_Problem_
Using the data that follows, return exactly the lines from the one that contains "## ScLiHfSe4 (Imma)" through the one that contains "modulus = 205 GPa |", ends included.

*** Provided material ***

Computed values

## monoclinic Sn3S4Se2 (C2/m)
LDA results
remark: doubtful
orientationally averaged effective hole mass (harmonic average): 0.625 mₑ

## ScLiHfSe4 (Imma)
BLYP results
E_f: -1.7 eV atom⁻¹

## trigonal CaIr2O6(10-11) surface (P-31m), 6.6 Å film
PBEsol results
remark: doubtful
vacuum work function: 5.1 eV

## monoclinic Sc3IrGa3 (C2/m), mercury substitutional on gallium (Hg(Ga)) (next to 1 Ga and 3 Ir), 1 in 18
r2SCAN results
mean density of states in a window of roughly ±0.4 eV centred on EF: 0.615 states/eV per atom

| compound | symmetry | functional | result | measured |
|---|---|---|---|---|
| rhombohedral Ca$_{2}$BN$_{2}$(N$_{3}$) | R-3m | r2SCAN | magnetization M 0.00 μB/atom | - |
| monoclinic La$_{2}$CuGaO$_{6}$ | C2/m | r2SCAN | magnetization M 0.00 μB/atom | - |
| α-iron disilicide | - | r2SCAN | elastic shear modulus 140 GPa; elastic modulus 340 GPa | FeSi2 (Cmce): Young's modulus = 205 GPa |
| tetragonal Na$_{3}$Mn$_{4}$AgBi$_{4}$ | I4mm | r2SCAN+rVV10 | magnetization M 0.00 μB/atom | - |
| orthorhombic La$_{2}$GdAu$_{3}$In$_{3}$ | Amm2 | r2SCAN | bulk modulus 81 GPa | - |
| monoclinic La$_{3}$SiTe$_{6}$ | P2/m | r2SCAN | calculated E$_{g}$^dir 1.46 eV | - |
| rhombohedral (H$_{3}$O)$_{2}$NaAl$_{3}$F$_{12}$ | R-3m | DD-r2SCANH | offset of the lowest direct gap above the band gap computed with DD-r²SCANH 0.04 eV | - |
| Rb2Tl8S5 | P1 | r2SCAN+rVV10 | elastic shear modulus 11 GPa; elastic modulus 28 GPa | - |
| orthorhombic Sr$_{2}$HfReO$_{6}$ | Pmc2$_{1}$ | r2SCAN | largest atom-resolved magnetic moment 1.21 Bohr magnetons; J$_{s}$ 0.00 T; energy advantage of parallel spin alignment over the best alternative arrangement -438 meV per magnetic atom | - |
| Mg5Be2B12 | P2/m | PBE | bulk modulus 141 GPa | - |
| cubic cesium sodium yttrium fluoride | Fm-3m | PBE | bulk modulus 31 GPa | - |
| Fe3O4F | P-1 | r2SCAN+U | density ρ 4.57 g/cm^3; E$_{hull}$ (compound itself excluded from the hull) 65 meV atom⁻¹ | - |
{"formula": "2H graphite (C)", "xc": "AIREBO (force field)", "remark": "doubtful: it includes the strain energy of another functional's geometry", "relative energy vs. the R3̄m polymorph [meV per atom]": -0.43}
{"formula": "HfZrSe₄", "sg": "P2₁/c", "xc": "DFT (LDA)", "remark": "doubtful: it includes the strain energy of another functional's geometry", "relative energy vs. the R3̄m polymorph [meV per atom]": -131.2}
{"formula": "MgZnSe₂", "sg": "P3m1", "xc": "DFT-r2SCAN", "remark": "doubtful: it includes the strain energy of another functional's geometry", "relative energy vs. the R3̄m polymorph [meV per atom]": -163.6}
{"formula": "CdCl2", "sg": "P-4m2", "xc": "TPSS", "remark": "doubtful: it includes the strain energy of another functional's geometry", "relative energy vs. the R3̄m polymorph [meV per atom]": 74.12}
| Crystal | Symmetry | Method | Magnetic moment [μB per atom] | lab value |
|---|---|---|---|---|
| La2RuGaO6 | P4/mmm | r2SCAN | 0.10 | - |
| α-Fe | - | PBEsol | 2.10 | saturation moment per atom = 2.219 μB (bcc) |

DFT results

We ran scalar-relativistic Hartree-Fock on a free pair of neutral calcium and arsenic atoms (lowest electronic state found, head-on collision, by centre-of-mass energy) (remark: not checked against measurements) and found that its minimum interatomic separation R_min in a collision at 1 eV is 2.302 Å, its minimum interatomic separation R_min in a collision at 3 eV is 2.071 Å, its minimum interatomic separation R_min in a collision at 10 eV is 1.687 Å, its minimum interatomic separation R_min in a collision at 30 eV is 1.353 Å, its minimum interatomic separation R_min in a collision at 100 eV is 1.044 Å and its minimum interatomic separation R_min in a collision at 300 eV is 0.771 Å.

DFT results

- Ca2UF8 (calcium uranium fluoride) in I4/mmm, tetragonal: r2SCAN+U (remark: the magnetic order is undecided) largest atomic moment 1.71 μB, magnetisation 0.14 T, lead of parallel spins over the best other order 0.0 meV per magnetic atom
- CoIn6O12 (cobalt indium oxide) in R-3, rhombohedral: DFT (r2SCAN) largest atomic moment 1.71 μB, magnetisation 0.16 T, lead of parallel spins over the best other order 8 meV per magnetic atom
- Sc2Mo in P4/nmm: r2SCAN+rVV10 (remark: the magnetic order is undecided) largest atomic moment 0.40 μB, magnetisation 0.11 T, size of the spin polarisation at Fermi level 23 %, lead of parallel spins over the best other order 2 meV per magnetic atom
- MnFeP2 (manganese iron phosphide) in Pmc21, orthorhombic: DFT (r2SCAN) largest atomic moment 2.03 μB, magnetisation 0.00 T, size of the spin polarisation at Fermi level 0.00 %, lead of parallel spins over the best other order -63 meV per magnetic atom
- Co5Ni3 intermetallic in Cmmm, orthorhombic: DFT (r2SCAN) largest atomic moment 2.01 μB, magnetisation 1.55 T, size of the spin polarisation at Fermi level 69 %, lead of parallel spins over the best other order 121 meV per magnetic atom
- Sr3Ag in Cmcm: DFT (r2SCAN) (remark: the magnetic order is undecided) largest atomic moment 0.02 μB, magnetisation 0.01 T, size of the spin polarisation at Fermi level 4 %
- CaAgF4 in I4/mcm: DFT (r2SCAN) largest atomic moment 0.58 μB, magnetisation 0.00 T, lead of parallel spins over the best other order -4 meV per magnetic atom
- V3MoO6 (vanadium molybdenum oxide) in R3, rhombohedral: hybrid DFT (HSE06) largest atomic moment 1.54 μB, magnetisation 0.00 T, lead of parallel spins over the best other order -100 meV per magnetic atom
- hexagonal MnNiGa: DFT (r2SCAN) largest atomic moment 3.75 μB, magnetisation 1.19 T, size of the spin polarisation at Fermi level 3 %, lead of parallel spins over the best other order 77 meV per magnetic atom
- NpRh8 intermetallic in I4/mmm, tetragonal: DFT (r2SCAN) largest atomic moment 2.10 μB, magnetisation 0.00 T, size of the spin polarisation at Fermi level 0.00 %, lead of parallel spins over the best other order -54 meV per magnetic atom
- Fe5SiB2 in I4/mcm, tetragonal: DFT (r2SCAN) largest atomic moment 2.57 μB, magnetisation 1.67 T, size of the spin polarisation at Fermi level 38 %, lead of parallel spins over the best other order 32 meV per magnetic atom [experiment: saturation moment per atom = 1.169 μB (tetragonal Cr5B3-type, powder, 10 K, M(H) magnetisation)]
- UCo2Ga intermetallic in P63/mmc, hexagonal: DFT (r2SCAN) largest atomic moment 1.73 μB, magnetisation 0.06 T, size of the spin polarisation at Fermi level 52 %
- TiWO4 (titanium tungsten oxide) in I41/amd, tetragonal: r2SCAN+U largest atomic moment 1.07 μB, magnetisation 0.40 T, lead of parallel spins over the best other order 1 meV per magnetic atom
- C14 HfFe2: DFT (r2SCAN) largest atomic moment 2.56 μB, magnetisation 0.98 T, size of the spin polarisation at Fermi level 15 %, lead of parallel spins over the best other order 141 meV per magnetic atom [experiment: HfFe2 (MgCu2 type, Fd-3m): saturation moment per atom = 0.973 μB]
- Ni12Pt3Al in P4/mmm: DFT (r2SCAN) largest atomic moment 0.92 μB, magnetisation 0.57 T, size of the spin polarisation at Fermi level 68 %, lead of parallel spins over the best other order 7 meV per magnetic atom
- CrVO4 in C2/m: r2SCAN+U largest atomic moment 2.32 μB, magnetisation 0.51 T, lead of parallel spins over the best other order 1 meV per magnetic atom [experiment: CrVO4 (Cmcm): ordered moment = 2.1 μB (powder, for Cr, 4.2 K, low-resolution neutron diffraction)]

Within HSE06 on r2SCAN geometries, a Ga atom (bonded to 4 O; 2.92 Å from the defect) at interstitial H (charge +1; as a hydroxyl; nearest metals Ga at 2.5 Å, Ga at 2.6 Å, Zn at 2.6 Å, In at 2.7 Å and Ga at 2.9 Å) in InGaZnO4 in a low-density amorphous state at 5.24 g/cm³ (remark: such values missed their lab check; a learned potential made the glass) is found to have a ⁷¹Ga quadrupolar coupling constant C_Q of 17.8 MHz.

*** End of Provided material ***

_Result of this task_
## ScLiHfSe4 (Imma)
BLYP results
E_f: -1.7 eV atom⁻¹

## trigonal CaIr2O6(10-11) surface (P-31m), 6.6 Å film
PBEsol results
remark: doubtful
vacuum work function: 5.1 eV

## monoclinic Sc3IrGa3 (C2/m), mercury substitutional on gallium (Hg(Ga)) (next to 1 Ga and 3 Ir), 1 in 18
r2SCAN results
mean density of states in a window of roughly ±0.4 eV centred on EF: 0.615 states/eV per atom

| compound | symmetry | functional | result | measured |
|---|---|---|---|---|
| rhombohedral Ca$_{2}$BN$_{2}$(N$_{3}$) | R-3m | r2SCAN | magnetization M 0.00 μB/atom | - |
| monoclinic La$_{2}$CuGaO$_{6}$ | C2/m | r2SCAN | magnetization M 0.00 μB/atom | - |
| α-iron disilicide | - | r2SCAN | elastic shear modulus 140 GPa; elastic modulus 340 GPa | FeSi2 (Cmce): Young's modulus = 205 GPa |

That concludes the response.